Bull fucking shit. You are obviously not a real journalist or have any idea of the role of a real journalist. Go home, shannon.

Bill
Bill

This seems to be the second incident. LeBatard -- and many others -- are convinced Plaige took from him before.

Barnival Carker
Barnival Carker

Jeffrey, their reasoning for not firing Woody might include that they would then need to possibly fire themselves and give back their own paychecks, for their piss poor judgment and the sloppy supervision and use of their underling.  After all, that's pretty much what happened to Scott McInnis.  Just musing.

Michael Roberts
Michael Roberts

Strong take, Jeffrey. We're going to make it an upcoming Comment of the Day. Thanks for posting.

Shannon
Shannon

Bill - There was an apparent second accusation, but I haven't read those articles so I can't conclude either way if it happened or not. Have you?

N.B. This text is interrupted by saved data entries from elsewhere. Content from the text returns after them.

Relaxed structures: AlBN2

In AlBN2, every Al atom was replaced by Sc or In. Each began in the structure of AlBN2, and the atoms and the lattice relaxed within its symmetry.

AlBN2 (P3m1), unstable to distortion according to a learned potential, relaxed in rev-vdW-DF2 (VASP):
{"group": "P3m1", "cell": {"a": 2.793, "c": 9.415}, "sites": [["Al", "1a", 0, 0, 0.9474], ["Al", "1b", "1/3", "2/3", 0.2277], ["B", "1a", 0, 0, 0.4826], ["B", "1b", "1/3", "2/3", 0.7022], ["N", "1b", "1/3", "2/3", 0.03], ["N", "1b", "1/3", "2/3", 0.5379], ["N", "1c", "2/3", "1/3", 0.3128], ["N", "1c", "2/3", "1/3", 0.7595]]}

ScBN2 (P3m1), unstable to distortion according to a learned potential, relaxed in rev-vdW-DF2 (VASP):
{"group": "P3m1", "cell": {"a": 2.937, "c": 9.926}, "sites": [["B", "1a", 0, 0, 0.4843], ["B", "1b", "1/3", "2/3", 0.6937], ["N", "1b", "1/3", "2/3", 0.03], ["N", "1b", "1/3", "2/3", 0.5411], ["N", "1c", "2/3", "1/3", 0.3409], ["N", "1c", "2/3", "1/3", 0.7495], ["Sc", "1a", 0, 0, 0.9248], ["Sc", "1b", "1/3", "2/3", 0.2358]]}

InBN2 (P3m1), unstable to distortion according to a learned potential, relaxed in rev-vdW-DF2 (VASP):
{"group": "P3m1", "cell": {"a": 2.976, "c": 10.413}, "sites": [["B", "1a", 0, 0, 0.4867], ["B", "1b", "1/3", "2/3", 0.6858], ["In", "1a", 0, 0, 0.9242], ["In", "1b", "1/3", "2/3", 0.2332], ["N", "1b", "1/3", "2/3", 0.0337], ["N", "1b", "1/3", "2/3", 0.5423], ["N", "1c", "2/3", "1/3", 0.3551], ["N", "1c", "2/3", "1/3", 0.7391]]}

ScBN2 (P3m1), held on the lattice of AlBN2, relaxed in rev-vdW-DF2 (VASP):
{"group": "P3m1", "cell": {"a": 2.793, "c": 9.415}, "sites": [["B", "1a", 0, 0, 0.4798], ["B", "1b", "1/3", "2/3", 0.6952], ["N", "1b", "1/3", "2/3", 0.0312], ["N", "1b", "1/3", "2/3", 0.5404], ["N", "1c", "2/3", "1/3", 0.3487], ["N", "1c", "2/3", "1/3", 0.7504], ["Sc", "1a", 0, 0, 0.919], ["Sc", "1b", "1/3", "2/3", 0.2352]]}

"Guest" - Did I say I was a journalist? Just a human trying to express a little empathy and compassion. Something you're obviously not concerned with, since you just told a total stranger to fuck themselves over a difference in opinion. Were you on the debate team in high school? I'm actually a mathematician, and statistically since the number of times he's been accused of plagiarism over the the number of columns written over his career is less than .00001%, I'm wiling to concede that it's possible it was accidental. How are you so convinced it was malicious? What's your argument? Other than your implied journalism credentials, I mean.

Jeffrey
Jeffrey

If Woody did write a column that was too long, then he can clear this up very easily -- produce the first column that was too long and (allegedly) had the attribution in it. And don't say it's gone forever, poof. In this day and age of technology, it's easy to capture the history of stories. If he produced the original -- did Post "editors" see the original -- I'd be satisfied. Though Plaige still has never written an original thought.

Guest
Guest

Woody has always been a hack with a thesaurus and rhyming dictionary....yet not an original thought. Like Bill Johnson, however, he will not be fired for stealing other people's work, making things up or taking freebies.

Guest
Guest

Again, if you don't care about honesty and integrity, then your opinion probably lacks both.

Shannon
Shannon

I'm so heartbroken that an anonymous poster who won't actually give an argument doesn't like my opinion.  I didn't realize you had to be a journalist to care about this story. What paper do you write for again?

Guest
Guest

Sorry, no compassion for a guy who has repeatedly committed the biggest sin in journalism. If you're a mathematician with no training in journalism ethics (or basic honesty, apparently), your opinion doesn't go very far with me.